[EXCERPT TO READ — start]

Peer-review completion

AR: Author's response | RR: Referee report | ED: Editor decision

AR by Aoxing Zhang on behalf of the Authors (20 Sep 2019) Author's response Manuscript

ED: Referee Nomination & Report Request started (23 Sep 2019) by Qiang Zhang

RR by Anonymous Referee #1 (28 Sep 2019)

Suggestions for revision or reasons for rejection

This paper continues to have major flaws of presentation and interpretation. The wording and presentation of results are somewhat careless; there are also grammatical errors throughout. The manuscript is not publishable in current form.

1. Section 4.1 and Figure 5: There is no quantitative evaluation of BC mass concentrations presented here. Given that the conclusion on relative heating rates rely on an accurate simulation of BC (as well as BrC), the authors should provide an exact comparison (e.g. mean vertical profiles of BC for each HIPPO campaign comparing model and observations as in Figure 7)

2. Section 4.1: Why do the authors choose to compare to AOD (which as they rightly point out is dominated by aerosol scattering) rather than AAOD estimates from AERONET or OMI UV AI? There does not appear to be much value to the comparisons presented here.

3. Section 5.1: This section and discussion lack logical flow and the wording is often inconsistent with the figures. From Figure 7, the baseline simulation (NCNB) appears to perform equally well to the “best” simulation (ICB) which includes photobleaching and reduced scavenging. The authors therefore need to present a more compelling justification for their “best” simulation. This should begin with what (if any) flaws are apparent from the baseline simulation and then carefully explore, individually, the effects of photobleaching and reduced scavenging. And then finally make a case for their “best” simulation.

[EXCERPT TO READ — finish]

# [INSTRUCTIONS TO FOLLOW]
According to the peer-review text, on what date did Anonymous Referee #1 submit the referee report (RR)?

[THE DATA — start]

# Output of a DFT surrogate

[ML-r2SCAN + SOC] NaMgBeF5 in C2/c: energy separation of the spin-split valence bands = 0.00 meV
[ML-r2SCAN+rVV10 with HSE06 band edges] orthorhombic Cu₂GeTe₃(010) on top of tetragonal BaMoO₄(112), lattice match 2 (remark: this method failed a lab check): Schottky barrier Φ_p = 4.00 eV
[ML-r2SCAN] ZrAl₂Ni₄RhAu₂ in P-4m2, #115: reflectance at a wavelength of 633 nm = 56.5 %
[ML-r2SCAN] Zn4TeSeO10 in Pna21: largest thin-film piezoelectric coefficient e_31,f = 0.71 C/m²
[ML-r2SCAN+rVV10 with HSE06 band edges] ZrSi2-type HfGe₂(010) on top of cubic ScN(100) (remark: this method failed a lab check): Schottky barrier Φ_p = 1.00 eV
[ML-r2SCAN] Ti2PdPtAlSb in R3m: net magnetization = 0.000 μB per atom
[ML-r2SCAN] Ag₅RuF₄ in I4/m, #87: V/N = 15.2 A^3/atom
[ML-r2SCAN+rVV10] Ga4TeS2 in C2/c: phonon free energy at 298 K = -31 meV per atom
[ML-r2SCAN+rVV10] Sr3Bi7PdAu2 in C2/m: V/N = 30.0 A^3/atom
[ML-HSE06] NaSr₂MoO₆ in P2₁/c, #14: estimated minimum direct energy gap = 1.36 eV
[ML-r2SCAN] AlGeTe in P-3m1, #164: ∂E_g/∂p = -86 meV/GPa
[ML-r2SCAN+rVV10] TlHgVS₄ in P2₁/m, #11: heat of formation with spin-orbit effects included = -0.61 eV atom⁻¹
[ML-r2SCAN] Y₂Sc₃Te₇ in C2/m, #12: reflectance at a wavelength of 633 nm = 32.9 %
[ML-r2SCAN] PbP₂O₄ in P2₁/c, #14: IR intensity of the most intense mode = 1222 km/mol
[ML-HSE06] C₁₁H₁₃Cl₂N₃ORu in P-1, #2: estimated lowest direct bandgap including spin-orbit interaction = 3.43 eV
[ML-r2SCAN] Cs2TlInO4 in I-4, at 300 K: median heat-carrier speed = 1.52 km/s
[ML-r2SCAN+rVV10 and r2SCAN] CaAs2 in I4122: effective mass of the hole polaron = 0.49 m_e
[ML-r2SCAN] Sc₂CoNiIr₁₀ in P4/mmm, #123: ε_2 at 0.5 eV excluding the intraband (Drude) term = 142
[ML-r2SCAN] Sc₂RhAl₃ in P6₃/mmc, #194: ρ_calc = 4.46 g/cm^3
[ML-r2SCAN] Pd₂ZnC in R3m, #160: volume-normalized absorption cross section of a small nanosphere in water (700–1350 nm) = 6.28 μm²/μm³
[ML-r2SCAN] amorphous Co59Ti29B12 (remark: a learned potential made the glass): mean coordination number = 12.2
[ML-r2SCAN+rVV10 with HSE06 band edges] Ca₂BiF in P2₁/c, #14, Bi-on-F antisite (Bi_F) (remark: further charges may be stable): (+1/0) charge transition level below the CBM = 1.31 eV
[ML-r2SCAN + SOC] RbCu3O2 in C2/m: conduction-band spin splitting = 0.0 meV
[ML-r2SCAN] Ta₆NbGa₂ in P-62m, #189: ε_2 at 1 eV excluding the intraband (Drude) term = 39.1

[THE DATA — finish]

# [YOUR RESPONSE]
28 Sep 2019